[Extract to read]:
────────────────

Book Talk: McQueen

“You do a thing, you go all the way. Which means I give every scene my best shot. Every line counts. If it doesn’t, then how come I’m out here in my funny hat making a damn fool of myself?”


“McQueen” by William F. Nolan (1984)


Maybe you’re like me and you hate to leave anything behind. When you’re out at the thrift stores or at the garage sales and you see something interesting but borderline, sometimes you’ll err on the side of just buy it, take it home, decide later. Many are the times I’ve gotten home and realized I didn’t own that movie or I do need a better copy of that record and I’m kicking myself for leaving something behind. The other side of that is seeing something out in the wild, thinking you should buy it, taking it home and seeing it sit on your shelf untouched for years. That’s what happened with me and the book we’re looking at today.

Steve McQueen and I have had a complicated relationship. I had always heard that there was no one cooler but I didn’t see it at first . Perhaps because I didn’t think he was handsome like Montgomery Clift. I think I initially saw him in Love With the Proper Stranger (1963), a film I loved and would watch every autumn. Gradually I came around; I mean, obviously, considering The Magnificent Seven (1960) and The Great Escape (1963), to name but two. Concerning this book, I always was hesitant to read it because it looked like it was a cheap, dime store bio. But I was wrong. Like I may have done with McQueen himself, I was guilty of literally judging a book by it’s cover. Lame, I know.

© Paramount Pictures

McQueen was the first biography on the actor to be written and published after his death. Maybe it was the “As Told To His Friend” on the cover that made me skeptical but William F. Nolan was indeed McQueen’s friend and had been granted unusual access to the star. Nolan was a prolific writer of fiction and non-fiction who’s biggest claim to fame was perhaps having written the 1967 novel Logan’s Run. Nolan had written an episode of McQueen’s series Wanted – Dead or Alive but it was his interest in racing that brought the two together. I realize just as I am writing this that William Nolan died on July 15, 2021 – the day before I started reading this book.

────────────────

[Exercise]:
According to the book talk on "McQueen", which 1967 novel did William F. Nolan write?

────────────────

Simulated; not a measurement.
{"formula": "NaRhO2", "space_group": "R-3m", "property": "point defect", "of": {"defect": "interstitial Rh"}, "method": {"name": "DD-RSH-CAM supercell at one k-point, with the atoms held where r²SCAN left them after a search in PBEsol, and corrected for its size", "program": "VASP 6.6.1, with our DFT code for the band gap and the permittivities, and pydefect 0.10.1 for the correction"}, "notes": ["Charges from +3 to −1 were calculated, in a supercell of 80 atoms whose images lie 10.3 Å apart. There, at one mean-value k-point, away from Γ, VASP relaxed 16 defect structures with PBEsol, and then, with r²SCAN, the best at each charge that the defect held. A relaxation stops, often at its first step in the second functional, once it is predicted to gain under 4 meV more in the first or 8 meV in the second, and that gain is counted. One that runs out of steps may have up to 50 meV left. The size correction (after Kumagai and Oba) uses a static permittivity of 6.0 to 11.0 by axis.", "VASP then ran DD-RSH-CAM on four of the defect's structures and on the perfect cell, with the atoms held. Those are the states that were stable in r²SCAN or might become so, with any other spin that lay lowest in PBEsol but that neither of the two could hold, and the hybrid hasn't tested any other charge. The valence-band top is the perfect cell's highest level, moved by r²SCAN's step from its k-point to the true top, and the gap of 4.4 eV is DD-RSH-CAM's by our DFT code. DD-RSH-CAM's share of exact exchange falls from 100% at short range to 17% at long range, which is the inverse of the crystal's electronic permittivity, and is half way between at 0.3 Å. Where a band edge is made of d levels whose shell isn't full, DD-RSH-CAM's gap can be far too wide: by 1 to 3 eV in the monoxides from MnO to NiO (Liu et al., 2020, J. Phys.: Condens. Matter 32, 015502). In our tests it is 0.7 eV too wide in TiO₂, whose shell is empty, and in LiCoO₂, whose cobalt has no moment, it is 6.5 eV where HSE06 gives 4.2.", "Where Rh has a partly filled d or f shell, its levels are less sure, since its structures and spins come from semilocal functionals, and a hybrid too can misplace such a shell.", "Each charge's spin was chosen at a k-point that splits degenerate levels, and in PBEsol unless another came close there, so a higher one may be the true one. Only its likeliest places were calculated, so a lower one may have been missed. Only the nearest neighbours are listed, so longer bonds may be left out.", "The remaining notes are on the crystal's structure and ground state.", "In our tests on compounds of Rh, Ir, Pd, Pt or Au with oxygen or a halogen, the gap in r²SCAN was typically 30 to 50% narrower than HSE06's, which may itself be too wide."], "caution": "Some of these results are doubtful; see the notes after them.", "values": {"host_band_gap_eV": 4.35, "stable_charges": [2, 1, 0, -1], "transition_levels": [{"charges": "+2/+1", "above_valence_band_eV": 0.86, "below_conduction_band_eV": 3.5}, {"charges": "+1/0", "above_valence_band_eV": 2.58, "below_conduction_band_eV": 1.77}, {"charges": "0/-1", "above_valence_band_eV": 4.12, "below_conduction_band_eV": 0.24}]}, "structure": {"cell": {"a": 3.116, "c": 15.318}, "sites": [["Na", "3a", 0, 0, 0], ["Rh", "3b", 0, 0, 0.5], ["O", "6c", 0, 0, 0.2337]], "relaxed_in": "r²SCAN", "starting_structure": "a measured one from the Crystallography Open Database"}, "ground_state": {"method": "r²SCAN", "program": "our DFT code", "energy_above_hull_meV_per_atom": 0, "magnetic_order": "none"}, "notes_on_the_results": {"notes": ["As the Fermi level rises through the gap, the defect's charge goes from +2 to +1, then 0, then −1. (+2/+1) lies 0.86 eV above the valence-band top and 3.50 eV below the conduction-band bottom. (+1/0) lies 2.58 eV above the valence-band top and 1.77 eV below the conduction-band bottom. (0/−1) lies 4.12 eV above the valence-band top and 0.24 eV below the conduction-band bottom.", "Counting from the valence-band top, the study from r²SCAN's energies, in HSE06's gap of 3.2 eV, has (+2/+1) at 0.70 eV; (+1/0) at 1.85 eV; (0/−1) at 2.43 eV. That puts (+2/+1) 2.51 eV, (+1/0) 1.37 eV and (0/−1) 0.79 eV below HSE06's conduction-band bottom.", "At a charge of +2, with one unpaired electron and 80% of the atoms' spin on one Rh, it has 2 O at 1.94 Å and 2 Na at 2.35 Å, and 2 Na atoms have moved 0.8 Å away from it. At a charge of +1, it has 2 O at 1.94 Å and 2 Na at 2.35 Å, and 2 Na atoms have moved 0.8 Å away from it. At a charge of 0, with one unpaired electron and 78% of the atoms' spin on one Rh, it has 2 O at 1.96 Å and 2 Na at 2.35 Å, and 2 Na atoms have moved 0.8 Å away from it. At a charge of −1, it has 1 O at 1.78 Å, and one O atom has moved 1.8 Å away from it.", "At a charge of +2, DD-RSH-CAM leaves a force of 1.3 eV/Å, net of any in the perfect cell, on an atom, so that state might gain up to some tenths of an eV by relaxing."], "on_the_method": {"known_error": "This sort of defect wasn't checked systematically, but donors' levels deeper than 0.1 eV were 0.4 eV from measured ones on average, and anion vacancies' 0.2 eV."}}, "run_times": {"this_property": ["Our DFT code, r²SCAN DFPT permittivity and Born charges with their ground state (4 atoms, 432 k-points, further k-points of its own for the field's response): 11 s on 4 vCPUs (AMD EPYC).", "Our DFT code, RPA@r²SCAN dielectric matrix at one q-point with its ground state (4 atoms, 16 k-points, 385 empty bands, 150 eV screening cutoff): 3 s on 4 vCPUs (Intel Xeon).", "Our DFT code, DD-RSH-CAM single point (4 atoms, 256 k-points): 12 s on 16 vCPUs (Intel Xeon).", "Our DFT code, DD-RSH-CAM's screened stand-in single point with band energies (4 atoms, 256 k-points, bands at 3 k-points): 16 s on 16 vCPUs (Intel Xeon).", "Our DFT code, r²SCAN single point (4 atoms, 256 k-points): 4 s on 4 vCPUs (Intel Xeon).", "Our DFT code, HSE06 single point with band energies (4 atoms, 256 k-points, bands at 3 k-points): 19 s on 16 vCPUs (Intel Xeon).", "Our DFT code, r²SCAN single point with band energies (4 atoms, 500 k-points, bands at 4 k-points): 5 s on 4 vCPUs (Intel Xeon).", "Our DFT code, r²SCAN DFPT Γ-point phonons, permittivity and Born charges with their ground state (4 atoms, 432 k-points, further k-points of its own for the field's response): 22 s on 4 vCPUs (AMD EPYC).", "pydefect, finite-size charge corrections, 21 runs: 2 to 3 s each on 4 vCPUs (AMD EPYC), summing to 55 s.", "Its runs, timed or not, include those on the perfect crystal, and the semilocal search for the defect's structures."]}}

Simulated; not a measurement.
{"formula": "ScSbSe3", "space_group": "P2_1/m", "property": "point defect", "of": {"defect": "interstitial Sb"}, "method": {"name": "HSE06 supercell at one k-point, with the atoms held where r²SCAN+rVV10 left them after a search in PBEsol, and corrected for its size", "program": "VASP 6.6.1, with our DFT code for the band gap and the permittivities, and pydefect 0.10.1 for the correction", "known_error": "This sort of defect wasn't checked systematically, but donors' levels deeper than 0.1 eV were 0.3 eV from measured ones on average, and anion vacancies' 0.5 eV."}, "notes": ["Charges from +3 to −1 were calculated, in a supercell of 50 atoms whose images lie 10.5 Å apart. There, at one mean-value k-point, away from Γ, VASP relaxed 21 defect structures with PBEsol, and then, with r²SCAN+rVV10, the best at each charge that the defect held. A relaxation stops, often at its first step in the second functional, once it is predicted to gain under 4 meV more in the first or 8 meV in the second, and that gain is counted. One that runs out of steps may have up to 50 meV left. The size correction (after Kumagai and Oba) uses a static permittivity of 8 to 26 by axis.", "Only its likeliest places were calculated, so a lower one may have been missed. Only the nearest neighbours are listed, so longer bonds may be left out.", "The remaining notes are on the crystal's structure and ground state.", "Without spin–orbit coupling, a narrow gap in r²SCAN+rVV10 of a compound of Sb, Te, Hg or Tl can be too wide as well as too narrow."], "caution": "Some of these results are doubtful; see the notes after them.", "values": {"host_band_gap_eV": 1.13, "stable_charges": [3, 1, -1], "further_charges_may_be_stable": true, "transition_levels": [{"charges": "+3/+1", "above_valence_band_eV": 0.21, "below_conduction_band_eV": 0.92}, {"charges": "+1/-1", "above_valence_band_eV": 0.71, "below_conduction_band_eV": 0.43}]}, "structure": {"cell": {"a": 7.007, "b": 3.888, "c": 9.657, "beta": 89.94}, "sites": [["Sc", "2e", 0.0688, 0.25, 0.326], ["Sb", "2e", 0.4195, 0.25, 0.7017], ["Se", "2e", 0.0876, 0.25, 0.8323], ["Se", "2e", 0.397, 0.25, 0.1587], ["Se", "2e", 0.7772, 0.25, 0.5095]], "relaxed_in": "r²SCAN+rVV10", "starting_structure": "a calculated one from the Alexandria database"}, "ground_state": {"method": "r²SCAN+rVV10", "program": "our DFT code", "energy_above_hull_meV_per_atom": 27, "magnetic_order": "none"}, "notes_on_the_results": {"notes": ["VASP then ran HSE06 on six of the defect's structures and on the perfect cell, with the atoms held. Those are the states that were stable in r²SCAN or might become so, and the hybrid hasn't tested any other charge. The valence-band top is the perfect cell's highest level, moved by r²SCAN's step from its k-point to the true top, and the gap of 1.1 eV is HSE06's by our DFT code. These values leave out spin–orbit coupling, which narrows the ground state's gap by 0.04 eV.", "As the Fermi level rises through the gap, the defect's charge goes from +3 to +1, then −1. (+3/+1) lies 0.21 eV above the valence-band top and 0.92 eV below the conduction-band bottom. It takes more than one electron at once (negative U), and there the charge +2 lies 0.43 eV higher. (+1/−1) lies 0.71 eV above the valence-band top and 0.43 eV below the conduction-band bottom. It takes more than one electron at once, but there the charge 0 lies 0.04 eV higher, so near that a negative U isn't shown.", "Counting from the valence-band top, the study from r²SCAN+rVV10's energies, in the same gap, has (+3/+1) at 0.18 eV; (+1/−1) at 0.63 eV.", "At a charge of +3, it has 6 Se at 2.69 to 3.11 Å. At a charge of +1, it has 3 Se at 2.57 to 3.01 Å and 1 Sb at 2.92 Å, and one Se atom has moved 1.0 Å off its site. At a charge of −1, it has 2 Se at 2.53 to 3.07 Å, 1 Sb at 2.79 Å and 1 Sc at 3.04 Å, and one Se atom has moved 1.2 Å away from it.", "That near the valence-band top, and at so high a charge, (+3/+1) may not lie in the gap at all, given the error of the correction for the cell's size. The search stops at a charge of +3, though the defect has more electrons to lose. So a level may be missing where the Fermi level is low."]}, "run_times": {"this_property": ["Our DFT code, r²SCAN single point, 2 runs (10 atoms): 7 s (36 k-points) and 13 s (144 k-points) on 4 vCPUs (AMD EPYC).", "Our DFT code, r²SCAN single point with band energies (10 atoms, 96 k-points, bands at 139 k-points): 12 s on 16 vCPUs (AMD EPYC).", "Our DFT code, r²SCAN single point with band energies, 2 runs (10 atoms): 13 s (72 k-points, bands at 4 k-points) and 18 s (96 k-points, bands at 40 k-points) on 4 vCPUs (AMD EPYC).", "Our DFT code, HSE06 single point with band energies (10 atoms, 72 k-points, bands at 2 k-points): 2.9 min on 16 vCPUs (AMD EPYC).", "Our DFT code, r²SCAN DFPT Γ-point phonons, permittivity and Born charges with their ground state (10 atoms, 96 k-points, further k-points of its own for the field's response): 82 s on 16 vCPUs (AMD EPYC).", "pydefect, finite-size charge corrections, 37 runs: 2 to 5 s each on 4 vCPUs, summing to 97 s.", "Its runs, timed or not, include those on the perfect crystal, and the semilocal search for the defect's structures."]}}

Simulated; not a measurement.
{"formula": "Y2CoIrAl4", "space_group": "Amm2", "property": "orbital make-up of the electronic states", "method": {"name": "r²SCAN, with Löwdin's projections of the states", "program": "our DFT code", "known_error": "In our tests on 61 crystals, our DFT code and VASP agreed within 0.05 eV on a centre and 1 point on a share nine times in ten, but another choice of orbitals often changes a share by 10 to 60% of itself, and typically moves a centre by 0.1 eV, or by 0.3 for an early metal's d and 0.7 for a metal's p."}, "notes": ["Our DFT code projects the states on free atoms' orbitals, made orthogonal by Löwdin's method, and our own script averages over energy, so counts and shares are approximate.", "A shell's centre is the mean energy of the middle 80% of its filled states, over all its element's atoms, and its marks are the means around their 10% and 90% points. Its count includes its share of the bonds, so a formally empty shell has one too.", "Energies are from the Fermi level, and states are counted down to −12 eV, or −17 for Y 4d and Al 3p. A shell may have gaps between its marks, so its centre is a mean and needn't be a level. Weight in a distant band can pull a mark far out, and the centre too.", "Densities of states are of both spins, and are converged to about 5%, except beside narrow peaks and in dips. Those at the Fermi level are averaged over about 0.1 eV, so beside a steep edge they take in its tail.", "The rest of the states lies in shells that aren't named, such as most elements' outer s, or in no orbital, as between the atoms. Most metals' empty p shells aren't projected on, so their neighbours' counts and shares take in part of that weight.", "The d shell of Y is wide enough to take in part of the neighbours' states, so its weight in the filled states and at the Fermi level can be too high.", "These states are calculated without spin–orbit coupling, which would split Ir 5d.", "The remaining notes are on the crystal's structure and ground state.", "r²SCAN puts the magnetic metals Cr, Fe and Co too low in energy beside many of their compounds, so one that has been made can seem unstable, most of all where that element is among its competing phases."], "structure": {"cell": {"a": 7.063, "b": 4.081, "c": 10.21}, "sites": [["Y", "2a", 0, 0, 0], ["Y", "2b", 0.5, 0, 0.1218], ["Co", "2a", 0, 0, 0.273], ["Ir", "2b", 0.5, 0, 0.8427], ["Al", "4c", 0.1857, 0, 0.72], ["Al", "4c", 0.2966, 0, 0.3953]], "relaxed_in": "r²SCAN", "starting_structure": "a calculated one from the Open Quantum Materials Database"}, "values": {"filled_shells": {"Y 4d": {"electrons_per_atom": 2.1, "centre_eV": -2.36, "lower_mark_eV": -5.8, "upper_mark_eV": -0.3}, "Co 3d": {"electrons_per_atom": 8.1, "centre_eV": -1.37, "lower_mark_eV": -2.6, "upper_mark_eV": -0.5}, "Ir 5d": {"electrons_per_atom": 8.2, "centre_eV": -3.09, "lower_mark_eV": -4.8, "upper_mark_eV": -1.4}, "Al 3p": {"electrons_per_atom": 2.2, "centre_eV": -2.94, "lower_mark_eV": -6.5, "upper_mark_eV": -0.5}}, "states_at_the_fermi_level_per_eV_per_atom": 0.66, "mean_states_per_eV_per_atom_in_ranges_from_the_fermi_level": {"−1.5 to 0 eV": 0.88, "−0.3 to 0 eV": 0.63, "0 to 0.3 eV": 0.6, "0 to 1.5 eV": 0.37}, "shares_at_the_fermi_level_percent": {"Al 3p": 34, "Y 4d": 30, "Co 3d": 19, "Ir 5d": 7, "the rest": 10}, "states_at_the_fermi_level_per_eV_per_atom_of_its_element": {"Y 4d": 0.79, "Co 3d": 0.99, "Ir 5d": 0.37, "Al 3p": 0.45}}, "ground_state": {"method": "r²SCAN", "program": "our DFT code", "energy_above_hull_meV_per_atom": 53, "magnetic_order": "none"}, "notes_on_the_results": {"notes": ["Within 1.5 eV of the Fermi level the density of states, per eV and atom and averaged over about 0.1 eV, is highest (1.18) at the lower end of that range. Within 1.5 eV of the Fermi level it is lowest (0.23) at +0.90 eV."]}, "run_times": {"this_property": ["Our DFT code, r²SCAN single point with density of states (8 atoms, 405 k-points, 2,890-point k-mesh for the density of states): 32 s on 16 vCPUs (AMD EPYC)."]}}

────────────────

[Written response]:
Logan's Run